Jnana wrote:It's quite simple really: In the context of the Kagyu teachings under discussion ālaya ≠ ālayavijñāna. And in the Indian Yogācāra tradition the revolved basis (āśrayaparivṛtti) ≠ ālayavijñāna. The ālayavijñāna is the root of all defilements, and the ālayavijñāna is eliminated through the revolution of the basis.
Okay. I get that you are telling us what the standard school dogma is. The OP was scrutinizing just these ideas. I was adding to that. The OP's mode of discussion was to try and see if the terms and associated systems withstand analysis. He is not asking what the standard ideas are. He appears to know those enough to comment.

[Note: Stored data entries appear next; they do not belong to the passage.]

ML-r2SCAN+rVV10 predicts that UTe2BrCl in P1 has a ΔHf of -1.24 eV/atom.
ML-r2SCAN+U gives V5Te4(BTe3)2 in P21212 a ΔHf of -0.36 eV/atom.
ML-r2SCAN meta-GGA predicts that Pd2AuAs6 in Pca21 has a ΔHf of -0.22 eV/atom.
ML-r2SCAN+rVV10 predicts that LiIrSn3Bi4 in P-43m has a ΔHf of 0.00 eV/atom.
ML-r2SCAN+rVV10 predicts that SnMo2O5 in Pmmm has a ΔHf of -1.79 eV/atom.
ML-r2SCAN+rVV10 gives Bi38Si33 in P-4m2 a ΔHf of 0.15 eV/atom.
ML-r2SCAN meta-GGA gives Y6Mo2WN9 in P4/mmm a ΔHf of -1.45 eV/atom.
ML-r2SCAN meta-GGA predicts that MgRuB in P6222 has a ΔHf of -0.26 eV/atom.
ML-r2SCAN meta-GGA predicts that Y2BiIrO8 in Cmmm has a ΔHf of -2.10 eV/atom.
ML-r2SCAN+rVV10 predicts that RbSrCdBr5 in C2/c has a ΔHf of -1.76 eV/atom.
ML-DFT (PBEsol) predicts that Sr21NbVAu10 in Pm has a ΔHf of -0.37 eV/atom.
ML-r2SCAN meta-GGA predicts that Y2AuIn2 in Amm2 has a ΔHf of -0.74 eV/atom.
ML-r2SCAN+rVV10 predicts that Rb3Ag2PdBr9 in P-3m1 has a ΔHf of -1.07 eV/atom.
ML-r2SCAN+rVV10 predicts that K6Na4Mg10In5Cl35 in I4/mmm has a ΔHf of -2.03 eV/atom.
ML-r2SCAN meta-GGA predicts that SrCoSbO5 in P63 has a ΔHf of -1.91 eV/atom.
ML-r2SCAN meta-GGA predicts that Dy3Co2Ga9 in Immm has a ΔHf of -0.55 eV/atom.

deepbluehum wrote:I'd suggest to you that raising absurd qualms and objections probably isn't all that helpful.
You mentioned that just because I don't understand something does not make it meaningless. This advice applies here to you. The terms you quoted above do not show that the terms withstand analysis. I hope I don't have to give you a lesson on why that is. It should be obvious for someone with a college degree. But just in case, I will give you a hint. You have introduced premises, nothing more. We have not analyzed if these premises are feasible or necessary. I would suggest to you that if you were to look more closely at my posts in this thread, they show that the alternative valid formulation would suggest that none of these formulations are essential. Because if a premise is essential, there is only one way to form it logically, like pi. If there are multiple ways to formulate something, like 3-1-1=1 or 2-1=1, that fluidity would tend to show a more organic system that can be updated for greater efficiency and usefulness. Then, simply relying on past formulations would not be desirable.

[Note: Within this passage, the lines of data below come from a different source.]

Learned estimates of DFT results for real and hypothetical materials:

ML-r2SCAN meta-GGA run on Ca1 Hg4 In3 Sr2 [P-4m2] finished: D(EF) = 0.50 per eV per atom
ML-r2SCAN meta-GGA run on Mn2 Y3 Zn7 [R-3m] finished: largest intraband plasma frequency = 2.9 eV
Formula, Space group, Functional, Compression modulus [GPa]
C8H12O3, Pmm2, ML-r2SCAN, 11.0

Predictions of a model fitted to DFT for materials that may not exist (not simulated directly):

La<sub>3</sub>CTe<sub>2</sub> (C2/c, monoclinic), (111)-oriented surface by ML-DFT (r2SCAN) -> work function Φ 2.73 eV
Ca3Ni8Au (R3m), (10-11) surface by ML-DFT (r2SCAN) -> work function Φ 2.90 eV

Let's take the example of alayavijnana is ignorance, and when that ignorance is purified, it is the alaya/nirvana. There is a distinct logical problem in this premise, and that is ignorance is not a substance or a medium. It is an absence. Thus if the alayavijnana is just ignorance, there's no alayavijnana. This is also how I understand the OP's objections to Yogacara. But if you take the alayavijnana to be emptiness, and ignorance is the concurrent commission of 7 and down, then one can of course be ignorant of 8. Once that ignorance is gone, and knowledge of it arises, there it is in it's own pure form.
I would assert that these logical problems only arise because the ancient logicians treated processes as things. Where there was dynamism and verbing, their use of language solidified the processes into nouns. A pragmatic problem is thereby transformed into a metaphysical problem. And as we all know, metaphysics has been downgraded by advances in philosophy. If we take a pragmatic approach to these issues, it opens up this field to our modern world, of course, at the risk of contradicted past masters who might still be worshipped.